Activity:
Everything in the data below is left aside except the lines from the one containing "HSE06+D3 results" through the one containing "Mg$_2$Zn$_3$S$_2$SeTe$_2$ & Cm, No."; repeat those exactly.

Data:
****************************************

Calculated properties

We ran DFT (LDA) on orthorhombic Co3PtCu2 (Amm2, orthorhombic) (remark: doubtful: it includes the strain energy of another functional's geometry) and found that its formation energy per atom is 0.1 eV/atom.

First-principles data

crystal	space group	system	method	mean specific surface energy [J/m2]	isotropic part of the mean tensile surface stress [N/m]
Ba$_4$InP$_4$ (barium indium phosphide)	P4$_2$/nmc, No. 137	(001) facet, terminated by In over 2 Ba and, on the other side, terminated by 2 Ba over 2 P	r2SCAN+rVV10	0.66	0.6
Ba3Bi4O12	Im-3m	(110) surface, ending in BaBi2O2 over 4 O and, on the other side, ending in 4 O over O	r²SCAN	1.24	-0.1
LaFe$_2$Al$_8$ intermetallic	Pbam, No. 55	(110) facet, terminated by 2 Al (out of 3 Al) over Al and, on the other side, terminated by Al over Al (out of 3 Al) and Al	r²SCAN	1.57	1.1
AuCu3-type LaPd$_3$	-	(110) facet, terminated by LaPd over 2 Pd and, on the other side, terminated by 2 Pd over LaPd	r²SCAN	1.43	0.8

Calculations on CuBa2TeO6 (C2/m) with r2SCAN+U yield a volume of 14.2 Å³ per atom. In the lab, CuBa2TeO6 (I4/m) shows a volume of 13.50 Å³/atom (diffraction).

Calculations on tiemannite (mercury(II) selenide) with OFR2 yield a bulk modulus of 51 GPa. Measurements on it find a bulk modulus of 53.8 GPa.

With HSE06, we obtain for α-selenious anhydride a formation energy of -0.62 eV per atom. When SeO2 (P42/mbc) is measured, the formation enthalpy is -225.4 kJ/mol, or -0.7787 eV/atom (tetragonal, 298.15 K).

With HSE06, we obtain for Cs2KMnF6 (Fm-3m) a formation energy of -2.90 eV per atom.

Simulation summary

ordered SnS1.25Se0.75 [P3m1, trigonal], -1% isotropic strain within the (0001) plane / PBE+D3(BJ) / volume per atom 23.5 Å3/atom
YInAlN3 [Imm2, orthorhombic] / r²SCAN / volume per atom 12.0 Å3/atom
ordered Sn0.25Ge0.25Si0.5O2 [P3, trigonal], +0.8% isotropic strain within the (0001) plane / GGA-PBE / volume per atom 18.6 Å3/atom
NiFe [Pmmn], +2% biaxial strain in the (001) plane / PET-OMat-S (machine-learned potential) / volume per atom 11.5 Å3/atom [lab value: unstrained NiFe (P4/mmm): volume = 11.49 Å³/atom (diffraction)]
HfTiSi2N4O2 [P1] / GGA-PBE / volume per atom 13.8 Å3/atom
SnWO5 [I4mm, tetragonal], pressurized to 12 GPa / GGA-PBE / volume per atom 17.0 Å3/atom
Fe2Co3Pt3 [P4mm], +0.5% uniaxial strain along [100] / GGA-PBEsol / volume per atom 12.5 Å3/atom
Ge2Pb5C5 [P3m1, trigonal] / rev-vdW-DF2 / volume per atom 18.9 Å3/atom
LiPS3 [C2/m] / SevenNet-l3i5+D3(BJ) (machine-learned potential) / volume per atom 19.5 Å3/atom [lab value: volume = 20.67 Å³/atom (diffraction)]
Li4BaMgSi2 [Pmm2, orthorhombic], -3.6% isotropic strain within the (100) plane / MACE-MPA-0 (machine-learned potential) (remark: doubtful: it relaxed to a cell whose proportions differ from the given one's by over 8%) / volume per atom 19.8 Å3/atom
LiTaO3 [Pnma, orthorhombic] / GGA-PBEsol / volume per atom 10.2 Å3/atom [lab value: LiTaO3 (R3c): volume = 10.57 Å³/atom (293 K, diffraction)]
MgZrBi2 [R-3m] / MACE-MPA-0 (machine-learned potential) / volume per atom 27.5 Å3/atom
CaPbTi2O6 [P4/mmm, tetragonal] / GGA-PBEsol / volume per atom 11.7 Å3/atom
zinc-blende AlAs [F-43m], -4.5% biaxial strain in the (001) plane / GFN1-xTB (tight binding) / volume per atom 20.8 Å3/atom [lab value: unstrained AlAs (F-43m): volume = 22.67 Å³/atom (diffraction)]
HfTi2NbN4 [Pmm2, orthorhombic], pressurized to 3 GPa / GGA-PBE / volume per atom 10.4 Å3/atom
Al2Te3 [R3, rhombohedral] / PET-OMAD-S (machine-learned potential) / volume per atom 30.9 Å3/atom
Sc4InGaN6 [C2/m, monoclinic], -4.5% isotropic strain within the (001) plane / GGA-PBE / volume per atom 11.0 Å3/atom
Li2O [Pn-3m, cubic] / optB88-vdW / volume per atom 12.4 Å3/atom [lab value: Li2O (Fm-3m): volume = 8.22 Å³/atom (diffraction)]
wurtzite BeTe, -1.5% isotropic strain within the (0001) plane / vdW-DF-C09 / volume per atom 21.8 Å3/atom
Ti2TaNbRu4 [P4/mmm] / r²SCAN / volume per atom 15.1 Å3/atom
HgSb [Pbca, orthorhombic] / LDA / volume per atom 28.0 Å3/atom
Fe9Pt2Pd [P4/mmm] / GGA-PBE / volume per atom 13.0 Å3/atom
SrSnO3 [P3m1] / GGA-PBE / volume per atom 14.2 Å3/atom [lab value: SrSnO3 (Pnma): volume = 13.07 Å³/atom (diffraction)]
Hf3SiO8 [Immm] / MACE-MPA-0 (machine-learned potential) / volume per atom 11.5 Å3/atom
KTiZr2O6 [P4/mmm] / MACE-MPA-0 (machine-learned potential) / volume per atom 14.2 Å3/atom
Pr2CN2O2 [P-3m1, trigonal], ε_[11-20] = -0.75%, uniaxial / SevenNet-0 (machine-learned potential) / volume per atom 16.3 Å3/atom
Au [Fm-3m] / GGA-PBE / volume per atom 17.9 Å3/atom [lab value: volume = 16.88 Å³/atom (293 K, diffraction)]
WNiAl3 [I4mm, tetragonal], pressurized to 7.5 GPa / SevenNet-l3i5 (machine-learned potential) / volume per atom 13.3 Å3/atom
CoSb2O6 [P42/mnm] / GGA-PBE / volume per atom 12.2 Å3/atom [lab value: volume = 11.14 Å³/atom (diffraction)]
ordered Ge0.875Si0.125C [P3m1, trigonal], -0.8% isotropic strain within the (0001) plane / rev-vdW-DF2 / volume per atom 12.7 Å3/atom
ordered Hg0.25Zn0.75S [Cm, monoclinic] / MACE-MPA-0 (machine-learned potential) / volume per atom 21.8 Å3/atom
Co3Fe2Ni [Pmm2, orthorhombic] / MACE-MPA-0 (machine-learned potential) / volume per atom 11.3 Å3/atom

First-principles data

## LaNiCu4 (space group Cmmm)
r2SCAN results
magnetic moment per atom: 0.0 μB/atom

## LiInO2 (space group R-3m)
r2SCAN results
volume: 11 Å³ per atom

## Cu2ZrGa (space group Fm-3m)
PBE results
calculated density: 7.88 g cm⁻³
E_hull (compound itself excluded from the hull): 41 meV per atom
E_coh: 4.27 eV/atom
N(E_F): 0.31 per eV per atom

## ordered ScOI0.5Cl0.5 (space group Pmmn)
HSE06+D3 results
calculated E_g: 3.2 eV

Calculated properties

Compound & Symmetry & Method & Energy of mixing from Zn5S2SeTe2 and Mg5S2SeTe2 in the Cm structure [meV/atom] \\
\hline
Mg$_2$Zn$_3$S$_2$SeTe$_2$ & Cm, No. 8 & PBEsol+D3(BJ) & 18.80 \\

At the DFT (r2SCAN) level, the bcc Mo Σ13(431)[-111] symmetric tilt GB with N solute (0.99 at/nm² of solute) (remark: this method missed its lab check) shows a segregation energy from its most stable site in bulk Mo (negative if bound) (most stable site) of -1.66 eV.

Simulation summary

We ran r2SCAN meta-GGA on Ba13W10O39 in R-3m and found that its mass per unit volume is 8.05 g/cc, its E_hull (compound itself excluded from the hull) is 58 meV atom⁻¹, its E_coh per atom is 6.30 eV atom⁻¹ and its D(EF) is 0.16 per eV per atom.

****************************************

Exercise answer:
HSE06+D3 results
calculated E_g: 3.2 eV

Calculated properties

Compound & Symmetry & Method & Energy of mixing from Zn5S2SeTe2 and Mg5S2SeTe2 in the Cm structure [meV/atom] \\
\hline
Mg$_2$Zn$_3$S$_2$SeTe$_2$ & Cm, No. 8 & PBEsol+D3(BJ) & 18.80 \\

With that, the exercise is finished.